Comparison of Option Pricing with Stochastic Volatility in Heston and Heston Nandi Model

Document Type : Research Paper

Authors

1 Assistant Prof., Department of Financial Mathematics, Faculty of Mathematics, Ayatollah Boroujerdi University, Boroujerd, Iran.

2 MSc., Department of Financial Mathematics, Faculty of Mathematics, Ayatollah Boroujerdi University, Boroujerd, Iran.

Abstract

Objective
The significance of the capital market in driving the economic growth and development of a country necessitates a thorough examination of this market from multiple perspectives. Participating in this market invariably involves a heightened level of risk, prompting the emergence of various tools aimed at mitigating these risks. One of the main factors affecting investment decisions is the accurate valuation of derivatives, including options. The Black-Scholes model is used to price a wide range of options contracts. The basic assumption in this fixed model is to consider volatility, which reduces the accuracy of calculating the option price. The main purpose of this research is to determine the price of a European call option with stochastic volatility.
 
Methods
The Heston-Nandi model is a closed pricing formula for European options that shares numerous assumptions with the Heston model. The main difference between the Heston-Nandy model and the Black-Scholes model is the use of the variance type when option pricing. The Heston-Nandy model considers the non-normal distribution of returns and random fluctuations more realistically. Since the Heston model is one of the effective models among the random turbulence models, in this study, the option pricing under Heston and Heston Nandi random stochastic is discussed, which has been investigated considering the non-normality of the data distribution.

:: Activity ::
Using the abstract on option pricing, give a short answer to each of these questions.
1. What document type is listed?
2. What is the main purpose of the research?
3. What does the Heston-Nandi model share with the Heston model?

:: Dataset ::
O -0.852 8.954 19.818

A slab (C18H45O13Ru101, net moment 0.7 μB), relaxed in r2SCAN+rVV10 with the first 50 atoms held:
177
Lattice="13.485 0 0 -6.7425 11.6784 0 0 0 25" pbc="T T F"
Ru 0 1.557 6
Ru 2.697 1.557 6
Ru 5.394 1.557 6
Ru 8.091 1.557 6
Ru 10.788 1.557 6
Ru -1.349 3.893 6
Ru 1.348 3.893 6
Ru 4.045 3.893 6
Ru 6.742 3.893 6
Ru 9.439 3.893 6
Ru -2.697 6.229 6
Ru 0 6.229 6
Ru 2.697 6.229 6
Ru 5.394 6.229 6
Ru 8.091 6.229 6
Ru -4.046 8.564 6
Ru -1.349 8.564 6
Ru 1.348 8.564 6
Ru 4.045 8.564 6
Ru 6.742 8.564 6
Ru -5.394 10.9 6
Ru -2.697 10.9 6
Ru 0 10.9 6
Ru 2.697 10.9 6
Ru 5.394 10.9 6
Ru 1.348 0.779 8.126
Ru 4.045 0.779 8.126
Ru 6.742 0.779 8.126
Ru 9.439 0.779 8.126
Ru 12.136 0.779 8.126
Ru 0 3.114 8.126
Ru 2.697 3.114 8.126
Ru 5.394 3.114 8.126
Ru 8.091 3.114 8.126
Ru 10.788 3.114 8.126
Ru -1.349 5.45 8.126
Ru 1.348 5.45 8.126
Ru 4.045 5.45 8.126
Ru 6.742 5.45 8.126
Ru 9.439 5.45 8.126
Ru -2.697 7.786 8.126
Ru 0 7.786 8.126
Ru 2.697 7.786 8.126
Ru 5.394 7.786 8.126
Ru 8.091 7.786 8.126
Ru -4.046 10.121 8.126
Ru -1.349 10.121 8.126
Ru 1.348 10.121 8.126
Ru 4.045 10.121 8.126
Ru 6.742 10.121 8.126
Ru 0.017 1.548 10.244
Ru 2.68 1.547 10.244
Ru 10.777 1.55 10.247
Ru -1.353 3.906 10.243
Ru 4.054 3.904 10.243
Ru 9.439 3.888 10.249
Ru 0.006 6.226 10.227
Ru 8.105 6.238 10.244
Ru -4.05 8.551 10.239
Ru 6.744 8.559 10.22
Ru -0.008 10.896 10.249
Ru 2.709 10.89 10.243
Ru 5.401 1.555 10.252
Ru 8.09 1.571 10.257
Ru 1.354 3.899 10.277
Ru 6.743 3.877 10.254
Ru -2.694 6.218 10.265
Ru 2.701 6.219 10.273
Ru 5.388 6.22 10.277
Ru -1.331 8.563 10.254
Ru 1.345 8.561 10.275
Ru 4.049 8.569 10.268
Ru -5.398 10.916 10.278
Ru -2.69 10.907 10.252
Ru 5.389 10.894 10.277
Ru 4.05 0.824 12.301
Ru 6.78 0.751 12.307
Ru 9.393 0.765 12.306
Ru 12.123 0.818 12.288
Ru -0.033 3.093 12.284
Ru 2.752 3.114 12.295
Ru 5.354 3.096 12.312
Ru 10.837 3.085 12.3
Ru 8.108 3.164 12.326
Ru 1.343 5.448 12.331
Ru 6.765 5.417 12.296
Ru 9.423 5.423 12.298
Ru -1.33 5.472 12.304
Ru 4.032 5.471 12.307
Ru -2.728 7.818 12.288
Ru 0.017 7.753 12.322
Ru 2.73 7.772 12.309
Ru 5.407 7.766 12.306
Ru 8.051 7.796 12.297
Ru -3.997 10.106 12.283
Ru -1.386 10.082 12.321
Ru 1.312 10.147 12.294
Ru 6.743 10.077 12.292
Ru 1.343 0.76 12.379
Ru 4.022 10.112 12.371
O 8.071 -0.001 13.843
O -1.35 2.368 13.842
O -0.032 6.168 13.827
O 6.731 8.491 13.834
O -2.721 9.303 13.84
O 4.023 2.383 13.866
O 8.253 4.648 13.912
O 1.356 0.856 14.346
O 3.986 10.024 14.352
H 3.345 8.061 14.539
H 2.09 9.291 14.778
H -5.23 10.561 14.897
H 6.613 11.198 14.878
H 4.012 4.773 15.045
H -3.116 5.946 15.013
C 3.155 9.088 14.972
C -5.829 11.456 15.133
H 6.328 1.435 15.216
H 6.641 6.226 15.195
C 7.929 0.021 15.272
C -1.395 2.414 15.27
C 3.864 2.639 15.27
C 8.723 4.588 15.265
C -0.123 5.959 15.251
C 6.67 8.372 15.261
C -2.74 9.342 15.273
H -3.173 11.439 15.286
H 10.131 1.588 15.383
H 7.917 2.162 15.436
H 9.37 3.709 15.354
H 5.548 3.964 15.397
H 1.712 4.873 15.435
H -0.741 5.072 15.403
H 5.048 6.963 15.358
H -1.455 11.04 15.432
H 11.403 0.376 15.497
H 2.792 2.597 15.485
H 8.87 6.724 15.522
H -0.373 2.253 15.623
H -1.713 3.422 15.558
C 4.479 3.968 15.625
C 9.486 5.833 15.649
H 1.874 6.634 15.616
H 7.686 8.498 15.647
H -1.986 8.64 15.633
H -3.726 8.997 15.6
H 6.059 9.203 15.62
H 0.583 10.833 15.551
C 7.294 1.311 15.712
H -0.631 6.828 15.672
C 6.091 7.042 15.668
C -2.46 10.746 15.737
H 2.182 11.566 15.698
C 11.122 1.388 15.795
H 4.349 1.827 15.819
C 1.245 5.773 15.845
H 7.855 4.437 15.917
O 0.244 8.812 16.248
C 3.377 9.047 16.475
C 1.027 0.082 16.618
H 4.341 4.187 16.688
H 9.805 5.778 16.693
H 4.426 8.899 16.724
H 7.144 1.303 16.794
H 6.144 6.921 16.753
H -2.529 10.812 16.825
H 2.028 0.438 16.863
H 0.307 0.835 16.936
H 11.06 1.438 16.886
H 1.176 5.68 16.932
H 2.797 8.243 16.931
H 3.051 9.986 16.928
H -5.904 10.853 17.199
Ru -0.069 9.035 17.928
O -1.684 8.552 18.215
O 0.164 10.693 18.269
O 0.996 8.07 18.846

A slab (C18H45O9Ru100), relaxed in r2SCAN+rVV10 with the first 50 atoms held:
172
Lattice="13.485 0 0 -6.7425 11.6784 0 0 0 25" pbc="T T F"
Ru 0 1.557 6
Ru 2.697 1.557 6
Ru 5.394 1.557 6
Ru 8.091 1.557 6
Ru 10.788 1.557 6
Ru -1.349 3.893 6
Ru 1.348 3.893 6
Ru 4.045 3.893 6
Ru 6.742 3.893 6
Ru 9.439 3.893 6
Ru -2.697 6.229 6
Ru 0 6.229 6
Ru 2.697 6.229 6
Ru 5.394 6.229 6
Ru 8.091 6.229 6
Ru -4.046 8.564 6
Ru -1.349 8.564 6
Ru 1.348 8.564 6
Ru 4.045 8.564 6
Ru 6.742 8.564 6
Ru -5.394 10.9 6
Ru -2.697 10.9 6
Ru 0 10.9 6
Ru 2.697 10.9 6
Ru 5.394 10.9 6
Ru 1.348 0.779 8.126
Ru 4.045 0.779 8.126
Ru 6.742 0.779 8.126
Ru 9.439 0.779 8.126
Ru 12.136 0.779 8.126
Ru 0 3.114 8.126
Ru 2.697 3.114 8.126
Ru 5.394 3.114 8.126
Ru 8.091 3.114 8.126
Ru 10.788 3.114 8.126
Ru -1.349 5.45 8.126
Ru 1.348 5.45 8.126
Ru 4.045 5.45 8.126
Ru 6.742 5.45 8.126
Ru 9.439 5.45 8.126
Ru -2.697 7.786 8.126
Ru 0 7.786 8.126
Ru 2.697 7.786 8.126
Ru 5.394 7.786 8.126
Ru 8.091 7.786 8.126
Ru -4.046 10.121 8.126
Ru -1.349 10.121 8.126
Ru 1.348 10.121 8.126
Ru 4.045 10.121 8.126
Ru 6.742 10.121 8.126
Ru 0.015 1.556 10.241
Ru 5.393 1.563 10.228
Ru -1.352 3.904 10.24
Ru 0.003 6.221 10.216
Ru 5.381 6.225 10.245
Ru 8.11 6.226 10.229
Ru -1.34 8.565 10.242
Ru 6.743 8.576 10.234
Ru -5.401 10.9 10.215
Ru 2.718 10.903 10.238
Ru 2.686 1.556 10.254
Ru 8.08 1.558 10.284
Ru 10.773 1.558 10.255
Ru 1.362 3.902 10.26
Ru 4.057 3.9 10.26
Ru 6.734 3.875 10.28
Ru 9.443 3.892 10.264
Ru -2.708 6.225 10.278
Ru 2.697 6.228 10.277
Ru -4.033 8.559 10.255
Ru 1.345 8.555 10.256
Ru 4.046 8.57 10.258
Ru -2.694 10.903 10.266
Ru -0.014 10.916 10.267
Ru 5.38 10.898 10.284
Ru 9.414 0.748 12.319
Ru 1.365 0.761 12.317
Ru 4.062 0.802 12.282
Ru 12.118 0.8 12.295
Ru -0.022 3.065 12.287
Ru 2.659 3.136 12.29
Ru 5.358 3.12 12.329
Ru 10.846 3.096 12.303
Ru 8.151 3.191 12.347
Ru 1.363 5.448 12.348
Ru 4.016 5.409 12.307
Ru 9.437 5.408 12.336
Ru -1.318 5.465 12.297
Ru 6.713 5.471 12.278
Ru 0.014 7.744 12.278
Ru 8.064 7.748 12.28
Ru -2.693 7.823 12.32
Ru 2.748 7.847 12.329
Ru 5.45 7.768 12.279
Ru -1.392 10.031 12.337
Ru -4.102 10.146 12.276
Ru 4.029 10.072 12.347
Ru 6.766 10.146 12.294
Ru 1.329 10.16 12.255
Ru 6.735 0.77 12.423
O 5.241 1.59 13.834
O 0.005 6.218 13.839
O -1.258 2.426 13.922
O 6.848 7.049 13.867
O -5.513 10.918 13.872
O 1.373 11.582 13.853
O -1.958 8.825 14.05
O 8.585 4.476 14.052
O 3.254 9.054 14.07
H 5.169 8.569 14.643
H 10.095 3.33 14.859
H -3.253 10.217 14.854
C 4.149 8.524 15.041
H -2.963 5.852 15.148
C -2.806 9.249 15.112
C 4.943 1.572 15.228
C -0.835 2.94 15.189
H 0.261 2.954 15.198
H -1.172 3.978 15.248
C 9.342 4.063 15.175
H 3.913 7.465 15.201
H 0.508 8.413 15.225
H -3.627 8.528 15.217
H 3.9 1.888 15.336
C 0.041 6.331 15.264
C 7.13 7.167 15.255
H 1.918 7.351 15.338
C -5.846 10.918 15.259
H 6.554 11.057 15.335
C 1.376 11.329 15.257
H 10.11 0.367 15.432
H 8.216 7.148 15.374
H 1.611 10.273 15.396
H 1.508 1.279 15.506
H 5.026 0.534 15.574
H 5.701 3.518 15.624
H -0.989 6.459 15.607
H 6.777 8.145 15.6
H 0.367 11.522 15.64
H 6.913 5.102 15.712
H 0.436 5.393 15.666
C 0.895 7.498 15.678
H -5.604 9.928 15.662
H 8.888 1.572 15.823
H 6.903 2.233 15.796
C 9.148 0.52 15.923
H 8.66 3.555 15.871
C 10.005 5.227 15.884
H 5.41 6.023 15.862
C 1.637 0.319 16.011
C 5.861 2.499 15.975
C 6.488 6.05 16.036
H 2.704 0.102 16.059
H 12.359 1.082 16.242
H 4.392 10.316 16.218
H -1.181 10.025 16.301
C 12.128 2.141 16.362
H 9.28 5.839 16.42
C 4.094 9.276 16.354
C -2.037 9.356 16.412
H 11.051 2.245 16.478
H -2.753 4.858 16.613
H -1.666 8.38 16.729
H 0.889 7.607 16.766
H 3.091 9.255 16.784
H 9.245 0.278 16.985
H 1.255 0.401 17.032
H 5.667 2.457 17.049
H 6.667 6.176 17.108
H 4.78 8.811 17.068
H -2.686 9.749 17.2
H -0.876 2.492 17.279

A slab (C18H45O13Ru101), relaxed in r2SCAN+rVV10 with the first 50 atoms held:
177
Lattice="13.485 0 0 -6.7425 11.6784 0 0 0 25" pbc="T T F"
Ru 0 1.557 6
Ru 2.697 1.557 6
Ru 5.394 1.557 6
Ru 8.091 1.557 6
Ru 10.788 1.557 6
Ru -1.349 3.893 6
Ru 1.348 3.893 6
Ru 4.045 3.893 6
Ru 6.742 3.893 6
Ru 9.439 3.893 6
Ru -2.697 6.229 6
Ru 0 6.229 6
Ru 2.697 6.229 6
Ru 5.394 6.229 6
Ru 8.091 6.229 6
Ru -4.046 8.564 6
Ru -1.349 8.564 6
Ru 1.348 8.564 6
Ru 4.045 8.564 6
Ru 6.742 8.564 6
Ru -5.394 10.9 6
Ru -2.697 10.9 6
Ru 0 10.9 6
Ru 2.697 10.9 6
Ru 5.394 10.9 6
Ru 1.348 0.779 8.126
Ru 4.045 0.779 8.126
Ru 6.742 0.779 8.126
Ru 9.439 0.779 8.126
Ru 12.136 0.779 8.126
Ru 0 3.114 8.126
Ru 2.697 3.114 8.126
Ru 5.394 3.114 8.126
Ru 8.091 3.114 8.126
Ru 10.788 3.114 8.126
Ru -1.349 5.45 8.126
Ru 1.348 5.45 8.126
Ru 4.045 5.45 8.126
Ru 6.742 5.45 8.126
Ru 9.439 5.45 8.126
Ru -2.697 7.786 8.126
Ru 0 7.786 8.126
Ru 2.697 7.786 8.126
Ru 5.394 7.786 8.126
Ru 8.091 7.786 8.126
Ru -4.046 10.121 8.126
Ru -1.349 10.121 8.126
Ru 1.348 10.121 8.126
Ru 4.045 10.121 8.126
Ru 6.742 10.121 8.126
Ru 2.694 1.55 10.231
Ru 10.776 1.54 10.236
Ru 0.01 1.563 10.237
Ru 5.404 1.558 10.227
Ru -1.345 3.9 10.249
Ru 0.005 6.223 10.229
Ru 5.381 6.223 10.236
Ru 8.117 6.232 10.233
Ru -1.351 8.569 10.228
Ru 6.757 8.572 10.229
Ru -5.399 10.898 10.242
Ru -2.687 10.891 10.245
Ru 2.719 10.903 10.247
Ru 8.082 1.551 10.276
Ru 1.357 3.915 10.261
Ru 4.061 3.881 10.272
Ru 6.727 3.858 10.287
Ru 9.444 3.893 10.257
Ru -2.713 6.231 10.273
Ru 2.69 6.235 10.256
Ru -4.032 8.563 10.264
Ru 1.356 8.57 10.259
Ru 4.038 8.576 10.264
Ru -0.001 10.92 10.279
Ru 5.381 10.89 10.253
Ru 4.087 0.798 12.242
Ru 6.764 5.505 12.249
Ru 1.396 0.712 12.303
Ru 9.384 0.774 12.321
Ru 12.153 0.8 12.277
Ru 2.678 3.045 12.34
Ru -0.054 3.072 12.337
Ru 10.833 3.079 12.275
Ru 8.167 3.187 12.333
Ru 9.444 5.393 12.339
Ru -1.357 5.484 12.299
Ru -2.686 7.841 12.324
Ru -0.018 7.766 12.265
Ru 5.462 7.793 12.268
Ru 8.061 7.769 12.289
Ru 2.709 7.855 12.321
Ru -1.368 10.032 12.323
Ru 1.384 10.079 12.279
Ru 6.721 10.133 12.267
Ru -4.088 10.185 12.307
Ru 6.814 0.772 12.449
Ru 4.141 5.404 12.382
Ru 1.275 5.481 12.431
Ru 4.075 10.099 12.371
Ru 5.369 3.162 12.484
O 2.795 6.321 13.541
O 1.419 3.88 13.743
O 5.338 1.419 13.806
O -1.3 2.271 13.865
O -0.148 6.291 13.858
O 6.826 7.043 13.854
O 8.604 4.399 14.046
O -1.893 8.818 14.047
O -4.648 11.408 14.032
O 8.165 0.594 14.085
O 4.777 4.369 14.056
H 1.895 10.23 14.299
O 4.481 10.158 14.334
H 10.243 3.331 14.713
Ru 3.101 3.815 14.74
H 4.733 8.152 14.789
H 0.271 10.736 14.85
C 1.317 11.053 14.807
H 6.917 11.214 14.815
H -3.034 10.242 15.013
C 9.393 3.894 15.117
H -5.479 9.857 15.111
C -5.531 10.951 15.067
C 5.215 1.161 15.219
C -0.872 2.335 15.231
C 7.141 7.121 15.246
H -3.546 8.568 15.249
C 4.267 9.065 15.195
C -2.67 9.225 15.177
H 0.192 2.077 15.256
C -0.084 6.212 15.285
H 8.22 6.972 15.343
H 3.192 8.833 15.264
H 5.516 0.121 15.372
H -3.12 5.78 15.399
H 4.154 1.247 15.464
H 0.197 5.187 15.549
H 0.695 8.2 15.452
H 11.794 0.399 15.65
H -0.971 3.376 15.558
H 1.924 6.922 15.587
H 6.905 8.134 15.58
H 7.094 2.057 15.707
H 8.779 3.183 15.683
H 6.666 5.089 15.718
H -1.095 6.404 15.651
C 0.905 7.203 15.85
H 5.702 3.133 15.927
H 5.307 6.2 15.917
C 6.056 2.11 16.032
C 9.893 5.006 16.013
C 6.386 6.09 16.046
C 11.8 1.4 16.088
H 2.932 11.489 16.139
H 10.767 1.74 16.17
O 2.952 3.017 16.217
C 1.887 11.199 16.199
H 1.659 0.962 16.342
H -0.965 9.764 16.402
C -5.134 11.553 16.399
C -1.872 9.159 16.463
H 5.87 9.642 16.526
H 9.082 5.456 16.587
C 4.821 9.347 16.582
H 8.074 0.282 16.749
H 10.633 4.617 16.717
H -1.582 8.138 16.709
H 1.811 10.252 16.739
H -4.151 11.195 16.71
H 0.814 7.236 16.939
H 12.228 1.347 17.093
H 5.992 1.835 17.088
H 6.625 6.201 17.107
H 4.277 10.15 17.079
H 4.748 8.45 17.202
H -5.858 11.272 17.169
H -2.479 9.544 17.287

:: Result below ::
1. Research Paper.
2. To determine the price of a European call option with stochastic volatility.
3. Numerous assumptions.